#### Required work
Please answer these from the mailing list message on TStringList file encoding support, which stands before the records.
(a) Which file manager does the writer mention using to look at files?
(b) Which encoding does the message say LCL always wants?
(c) If the file was originally UTF-32, what does the writer not want it to be afterwards?

#### Selected passage
#####
Re: [fpc-devel] TStringList.LoadFromFile and SavetoFile - file encoding support

2009-02-03 Thread Graeme Geldenhuys
On Tue, Feb 3, 2009 at 9:02 AM, Vincent Snijders
vsnijd...@vodafonevast.nl wrote:

 I am a Lazarus developer, and I don't think I said it like that.

I wasn't pointing fingers to you Vincent. :-) I summarized what a few
people have said.

 LoadFromFile in a LCL control, you need to make sure they are valid UTF8
 strings. And honestly, it is only you who make sure that it is, because you
 know the initial encoding.

The problem is as follows Even though I am a long time developer,
I often have no clue what encoding a file is in when I look at the
file using Nautilus file manager. I often open a file in my preferred
text editor, look if it displays correctly, then look in the statusbar
area for what encoding the editor detected (at least my editor does
that nicely).

So even though you are using something as simple as the TMemo in LCL,
and LCL always wants UTF-8, how do you know what encoding to convert
from to UTF-8? If I give you various text files, each using one of the
following schemes: UTF-16, UTF-16BE, and UTF-16LE, UTF-32 and whatever
else I can find. Loading the file into a TStringList and then doing
UTF8Decode on each line will it display correctly in the TMemo?

Now what if the memo content is changed and then saved?  How does the
TMemo know which encoding to use (I would preferably like the same
encoding as before, not necessarily UTF-8). So if the file was
originally UTF-32, I don't want it to be UTF-8 afterwards.
#####
#### Data provided
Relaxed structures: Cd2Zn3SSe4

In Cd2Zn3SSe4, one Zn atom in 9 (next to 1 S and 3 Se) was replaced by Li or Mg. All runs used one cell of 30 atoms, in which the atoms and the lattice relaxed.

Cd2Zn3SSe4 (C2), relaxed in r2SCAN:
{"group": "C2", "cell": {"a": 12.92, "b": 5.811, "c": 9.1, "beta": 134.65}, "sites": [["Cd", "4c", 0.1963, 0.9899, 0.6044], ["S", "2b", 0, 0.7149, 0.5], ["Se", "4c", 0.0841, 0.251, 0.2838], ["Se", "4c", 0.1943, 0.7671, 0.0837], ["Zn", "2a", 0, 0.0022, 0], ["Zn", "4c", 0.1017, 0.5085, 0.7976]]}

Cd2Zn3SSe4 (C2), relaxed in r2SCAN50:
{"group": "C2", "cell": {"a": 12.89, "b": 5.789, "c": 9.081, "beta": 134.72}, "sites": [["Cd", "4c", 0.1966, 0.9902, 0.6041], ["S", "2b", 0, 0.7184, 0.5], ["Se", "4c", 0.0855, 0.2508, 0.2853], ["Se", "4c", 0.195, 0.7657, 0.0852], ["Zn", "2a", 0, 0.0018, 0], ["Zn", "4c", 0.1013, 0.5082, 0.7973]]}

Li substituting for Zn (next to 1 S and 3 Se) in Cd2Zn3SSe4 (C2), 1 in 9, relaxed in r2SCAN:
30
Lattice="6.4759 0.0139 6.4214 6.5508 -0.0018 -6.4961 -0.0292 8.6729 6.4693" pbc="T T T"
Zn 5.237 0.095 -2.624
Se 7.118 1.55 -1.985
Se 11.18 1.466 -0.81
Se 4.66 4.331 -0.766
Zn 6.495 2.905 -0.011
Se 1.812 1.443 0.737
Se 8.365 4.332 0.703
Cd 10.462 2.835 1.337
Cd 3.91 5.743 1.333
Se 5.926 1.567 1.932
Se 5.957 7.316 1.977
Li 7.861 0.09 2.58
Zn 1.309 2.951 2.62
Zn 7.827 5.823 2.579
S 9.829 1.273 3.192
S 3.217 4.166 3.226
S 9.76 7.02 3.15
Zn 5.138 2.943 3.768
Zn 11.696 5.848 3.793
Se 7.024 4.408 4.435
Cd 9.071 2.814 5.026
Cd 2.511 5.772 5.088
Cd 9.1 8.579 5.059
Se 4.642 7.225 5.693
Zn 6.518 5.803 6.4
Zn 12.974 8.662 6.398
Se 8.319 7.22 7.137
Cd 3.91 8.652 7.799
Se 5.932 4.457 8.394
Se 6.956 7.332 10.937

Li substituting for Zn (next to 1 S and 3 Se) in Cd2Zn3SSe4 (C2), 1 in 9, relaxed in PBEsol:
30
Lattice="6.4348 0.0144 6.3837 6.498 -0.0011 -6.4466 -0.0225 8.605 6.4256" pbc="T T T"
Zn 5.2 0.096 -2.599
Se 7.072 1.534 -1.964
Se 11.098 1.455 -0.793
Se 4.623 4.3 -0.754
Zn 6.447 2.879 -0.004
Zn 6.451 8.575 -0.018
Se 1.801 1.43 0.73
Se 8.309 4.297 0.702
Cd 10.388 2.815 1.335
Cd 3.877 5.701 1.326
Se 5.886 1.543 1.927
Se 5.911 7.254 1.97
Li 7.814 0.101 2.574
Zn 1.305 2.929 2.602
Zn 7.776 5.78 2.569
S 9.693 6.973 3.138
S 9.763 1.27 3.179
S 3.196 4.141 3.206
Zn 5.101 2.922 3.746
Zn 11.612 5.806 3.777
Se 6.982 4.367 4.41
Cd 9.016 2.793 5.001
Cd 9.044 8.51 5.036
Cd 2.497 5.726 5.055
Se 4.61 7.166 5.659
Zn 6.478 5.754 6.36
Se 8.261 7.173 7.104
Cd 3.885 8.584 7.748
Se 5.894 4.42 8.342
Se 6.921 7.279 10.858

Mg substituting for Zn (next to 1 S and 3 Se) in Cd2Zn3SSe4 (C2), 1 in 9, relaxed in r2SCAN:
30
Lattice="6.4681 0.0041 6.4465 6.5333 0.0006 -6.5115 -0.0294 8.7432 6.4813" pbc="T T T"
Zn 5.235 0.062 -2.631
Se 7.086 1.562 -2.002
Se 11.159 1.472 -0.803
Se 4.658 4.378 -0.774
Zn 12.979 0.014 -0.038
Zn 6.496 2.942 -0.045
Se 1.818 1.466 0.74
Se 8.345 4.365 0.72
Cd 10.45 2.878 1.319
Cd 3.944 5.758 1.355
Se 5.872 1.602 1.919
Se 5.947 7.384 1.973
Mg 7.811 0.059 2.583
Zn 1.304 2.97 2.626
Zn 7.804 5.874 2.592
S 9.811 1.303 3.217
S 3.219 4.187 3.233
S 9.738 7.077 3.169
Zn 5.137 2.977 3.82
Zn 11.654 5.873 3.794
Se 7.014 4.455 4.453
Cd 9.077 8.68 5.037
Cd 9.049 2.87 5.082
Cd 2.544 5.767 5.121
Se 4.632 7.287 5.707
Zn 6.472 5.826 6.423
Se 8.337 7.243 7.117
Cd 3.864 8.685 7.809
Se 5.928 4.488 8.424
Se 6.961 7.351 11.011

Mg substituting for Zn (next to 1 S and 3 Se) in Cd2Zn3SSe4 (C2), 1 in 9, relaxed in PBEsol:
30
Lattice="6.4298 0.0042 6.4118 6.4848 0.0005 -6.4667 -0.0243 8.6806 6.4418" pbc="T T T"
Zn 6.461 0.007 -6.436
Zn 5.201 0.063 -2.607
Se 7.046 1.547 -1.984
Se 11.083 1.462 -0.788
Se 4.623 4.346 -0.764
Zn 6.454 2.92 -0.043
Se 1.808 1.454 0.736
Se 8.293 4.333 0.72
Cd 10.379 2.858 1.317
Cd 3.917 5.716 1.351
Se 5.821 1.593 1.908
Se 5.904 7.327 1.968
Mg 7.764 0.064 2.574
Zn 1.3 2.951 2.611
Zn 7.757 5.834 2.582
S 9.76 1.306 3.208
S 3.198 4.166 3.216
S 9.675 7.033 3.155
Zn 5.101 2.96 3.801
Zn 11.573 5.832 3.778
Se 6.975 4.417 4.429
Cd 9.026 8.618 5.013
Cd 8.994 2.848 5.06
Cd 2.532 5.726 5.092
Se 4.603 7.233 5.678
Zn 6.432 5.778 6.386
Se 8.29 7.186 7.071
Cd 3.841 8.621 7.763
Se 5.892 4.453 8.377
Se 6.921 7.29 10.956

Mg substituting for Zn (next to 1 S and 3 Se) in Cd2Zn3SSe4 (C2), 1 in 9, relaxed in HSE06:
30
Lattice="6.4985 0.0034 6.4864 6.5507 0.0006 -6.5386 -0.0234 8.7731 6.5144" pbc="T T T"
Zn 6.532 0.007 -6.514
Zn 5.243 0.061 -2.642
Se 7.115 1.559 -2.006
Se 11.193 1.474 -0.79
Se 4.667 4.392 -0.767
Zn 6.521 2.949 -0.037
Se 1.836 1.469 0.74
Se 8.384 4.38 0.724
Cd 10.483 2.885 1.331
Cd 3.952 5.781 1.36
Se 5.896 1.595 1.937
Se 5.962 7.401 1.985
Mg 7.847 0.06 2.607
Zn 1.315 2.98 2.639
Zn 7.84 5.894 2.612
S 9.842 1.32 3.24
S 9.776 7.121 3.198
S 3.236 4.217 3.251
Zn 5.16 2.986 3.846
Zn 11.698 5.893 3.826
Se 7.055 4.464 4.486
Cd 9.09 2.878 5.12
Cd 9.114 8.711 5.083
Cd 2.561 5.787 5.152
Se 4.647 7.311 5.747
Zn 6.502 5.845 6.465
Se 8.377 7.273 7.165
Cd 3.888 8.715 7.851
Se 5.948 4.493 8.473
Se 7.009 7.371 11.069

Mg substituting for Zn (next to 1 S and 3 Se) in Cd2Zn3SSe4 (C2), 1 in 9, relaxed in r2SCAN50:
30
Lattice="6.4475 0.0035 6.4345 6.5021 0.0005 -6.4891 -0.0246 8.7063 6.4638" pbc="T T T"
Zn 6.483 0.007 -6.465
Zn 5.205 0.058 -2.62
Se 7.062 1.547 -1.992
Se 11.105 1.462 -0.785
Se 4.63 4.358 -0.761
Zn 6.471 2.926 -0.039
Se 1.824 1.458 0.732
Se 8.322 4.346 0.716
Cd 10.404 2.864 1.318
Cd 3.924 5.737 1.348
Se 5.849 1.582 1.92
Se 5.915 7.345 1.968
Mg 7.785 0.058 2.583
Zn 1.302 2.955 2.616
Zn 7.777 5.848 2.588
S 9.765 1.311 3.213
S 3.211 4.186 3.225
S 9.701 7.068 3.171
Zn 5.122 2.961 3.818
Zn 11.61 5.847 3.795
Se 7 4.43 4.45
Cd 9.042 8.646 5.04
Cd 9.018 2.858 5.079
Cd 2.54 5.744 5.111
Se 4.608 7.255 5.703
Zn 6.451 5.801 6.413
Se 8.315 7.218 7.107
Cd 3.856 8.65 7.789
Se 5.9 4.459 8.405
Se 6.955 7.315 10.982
#####
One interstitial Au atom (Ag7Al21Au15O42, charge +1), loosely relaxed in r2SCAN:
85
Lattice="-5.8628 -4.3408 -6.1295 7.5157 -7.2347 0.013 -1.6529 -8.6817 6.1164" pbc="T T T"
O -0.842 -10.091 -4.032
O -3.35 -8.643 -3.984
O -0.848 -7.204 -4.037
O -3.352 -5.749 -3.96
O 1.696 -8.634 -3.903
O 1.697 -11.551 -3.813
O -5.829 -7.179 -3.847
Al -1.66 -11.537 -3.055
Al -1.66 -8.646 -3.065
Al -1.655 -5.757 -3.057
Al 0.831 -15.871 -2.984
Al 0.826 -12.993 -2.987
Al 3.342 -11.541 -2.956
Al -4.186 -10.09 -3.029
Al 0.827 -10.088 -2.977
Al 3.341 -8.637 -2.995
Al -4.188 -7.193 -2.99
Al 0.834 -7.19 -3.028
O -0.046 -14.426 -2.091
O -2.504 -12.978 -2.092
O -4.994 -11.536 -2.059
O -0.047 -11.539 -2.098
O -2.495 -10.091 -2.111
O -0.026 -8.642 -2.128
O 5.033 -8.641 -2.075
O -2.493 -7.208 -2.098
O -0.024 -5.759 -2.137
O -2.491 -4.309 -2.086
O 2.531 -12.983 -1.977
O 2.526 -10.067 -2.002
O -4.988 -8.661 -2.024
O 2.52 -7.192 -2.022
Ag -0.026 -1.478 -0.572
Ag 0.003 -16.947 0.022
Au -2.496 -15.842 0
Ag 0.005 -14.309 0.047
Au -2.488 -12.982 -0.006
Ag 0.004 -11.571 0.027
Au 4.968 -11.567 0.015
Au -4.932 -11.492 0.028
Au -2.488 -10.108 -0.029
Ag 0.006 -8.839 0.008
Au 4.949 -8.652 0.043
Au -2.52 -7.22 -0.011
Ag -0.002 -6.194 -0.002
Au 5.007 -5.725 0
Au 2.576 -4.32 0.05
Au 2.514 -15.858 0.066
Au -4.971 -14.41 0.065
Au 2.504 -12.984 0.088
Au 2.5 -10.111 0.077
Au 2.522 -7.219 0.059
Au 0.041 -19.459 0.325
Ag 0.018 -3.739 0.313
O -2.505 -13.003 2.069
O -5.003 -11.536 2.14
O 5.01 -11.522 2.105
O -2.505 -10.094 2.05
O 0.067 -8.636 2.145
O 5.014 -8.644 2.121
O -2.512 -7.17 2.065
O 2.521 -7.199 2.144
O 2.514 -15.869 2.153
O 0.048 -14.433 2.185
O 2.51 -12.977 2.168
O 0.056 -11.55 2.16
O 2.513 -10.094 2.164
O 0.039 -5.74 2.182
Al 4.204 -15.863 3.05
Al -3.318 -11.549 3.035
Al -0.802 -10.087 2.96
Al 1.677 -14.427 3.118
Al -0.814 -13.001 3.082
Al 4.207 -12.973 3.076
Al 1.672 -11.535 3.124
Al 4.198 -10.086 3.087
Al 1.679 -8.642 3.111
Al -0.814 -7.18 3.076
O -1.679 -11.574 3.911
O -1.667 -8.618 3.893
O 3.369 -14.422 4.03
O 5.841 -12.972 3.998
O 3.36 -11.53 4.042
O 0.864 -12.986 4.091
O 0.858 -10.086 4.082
#####
#### Exercise response
(a) Nautilus
(b) UTF-8
(c) UTF-8